About ten years ago, I tried to get some conscientious accounting practitioners and professors to form a public interest accounting group. It almost happened, but the few founders could not raise the necessary sustaining funds for staff and offices. Too bad there weren’t more Briloffs around that table.
Tom Laughlin’s ‘Billy Jack’ character was largely based on the values of Tom Laughlin. Billy Jack is a hell-raising peace advocate and environmentalist, who protects Native Americans and wild horses, and advances justice by standing up to the ruling classes and their henchmen-bullies. The first Billy Jack movie in 1969 was distributed by Warner Bros, but Tom Laughlin did not feel that the studio adequately promoted his film. He bought back the distribution rights in 1973 and, with a national advertising campaign, rented 1,200 theaters for a re-release. This move was unheard of in Hollywood. The re-released film grossed $100 million, which would be the equivalent of about $400 million now. The New York Times said, Laughlin’s success “caused Hollywood to rethink its approach to releasing films.”
Laughlin used his sharp way with words to promote his films and a bold style to advance his causes. The trouble was that his imagination was way ahead of his ability to obtain funding. His Billy Jack Goes to Washington premiered, but was never released theatrically.
Around Presidential election years, he would call me to share his ideas about how to make a popular movie so inspirational that it would propel its leading actor-candidate into the actual presidential primaries and challenge the power structures that Laughlin so intensely wanted to make accountable to “we the people.” His messages were eye-catching and provoking.
It must have been very frustrating for him to not continue what appeared to be a vision of dynamic, gripping real movies about injustices that could motivate viewers to civic and political action for reform.

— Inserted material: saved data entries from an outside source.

Orthorhombic RePt from first principles

RePt was built from MoPt (Pmma) by replacing Mo by Re.

Method
We optimised the atoms and lattice with plane-wave PBEsol in VASP, keeping the symmetry. For comparison we relaxed it with the machine-learned potential PET-OMAD-S.

Computing times, on virtual CPUs of a shared server
Method | k-points | One run
PBEsol (VASP) | 9×14×8 | 70 s on 1 CPU
TPSS (VASP) | 9×14×8 | 3.3 min on 1 CPU
PET-OMAD-S | n/a | under 1 s on 1 CPU
One run is the wall time to compute the 4-atom cell from scratch, at fixed geometry with those k-points, plus any analysis of its bands, orbitals and charges, which differs between methods.

The thermal expansion is from quasi-harmonic theory to first order, for the perfect crystal. Against 85 measured crystals, PBEsol's mean coefficient was typically 8% off in insulators and 12% in metals, mostly too low, and one time in ten a quarter off or more. The phonons were computed in supercells, with k-meshes of their own and a smearing of 0.3 eV. The learned potential's expansion is only a rough guide: typically 10% off PBEsol's, and at times a third or more. A metal's electrons add a small part, which the learned potential leaves out. The heat capacity is that of harmonic phonons and any free electrons at the static lattice, with the work of expansion. Against 97 measured crystals, PBEsol's heat capacity was typically 1.5% off, and one time in ten 5% or more.

Structure
data_RePt
_symmetry_space_group_name_H-M 'Pmma'
_symmetry_Int_Tables_number 51
_cell_length_a 4.43
_cell_length_b 2.725
_cell_length_c 4.839
_cell_angle_alpha 90
_cell_angle_beta 90
_cell_angle_gamma 90
loop_
_atom_site_label
_atom_site_fract_x
_atom_site_fract_y
_atom_site_fract_z
Re1 0.25 0 0.1536
Pt1 0.25 0.5 0.6606

Properties
Method | Formation energy (eV/atom) | Volume per atom (Å³) | Mean linear thermal expansion coefficient at 300 K (10⁻⁶/K) | Heat capacity at constant pressure at 300 K (J/(K·mol of atoms))
PBEsol | −0.078 | 14.60 | 6.44 | 24.9
PET-OMAD-S | n/a | 14.62 | 6.99 | 24.4

It has no band gap in PBEsol, and the states at the Fermi level are mainly Re d and Pt d.

Stability
At 0 K, PBEsol finds no imaginary vibration at the zone centre.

Unlike many good muckraking documentaries today, Mr. Laughlin and his co-actor, wife Delores Taylor, mixed blood-and-guts fighting with themes of challenging wrongdoing. The Los Angeles Times gave one flavor of the man with a quote from his daughter Teresa: “A student of the martial art hapkido, Laughlin would train feverishly for his films with grandmaster Bong Soo Han, who choreographed the fight scenes and sometimes acted as a double.” They produced raw scripts that, as actors, fit their own real life passion for a just society.
A man of perpetual enthusiasm for the next theatrical breakthrough, however blunt and unnuanced for the film academy’s taste they would be, Tom Laughlin may generate successors in the same vein.
His style was encapsuled in a scene from Billy Jack that has been called “I…Just…Go…Berserk” which has developed a cult-following. (See the clip here).
Our society needs more Abraham Briloffs and Tom Laughlins. To remember them and their works can help make that prospect more likely.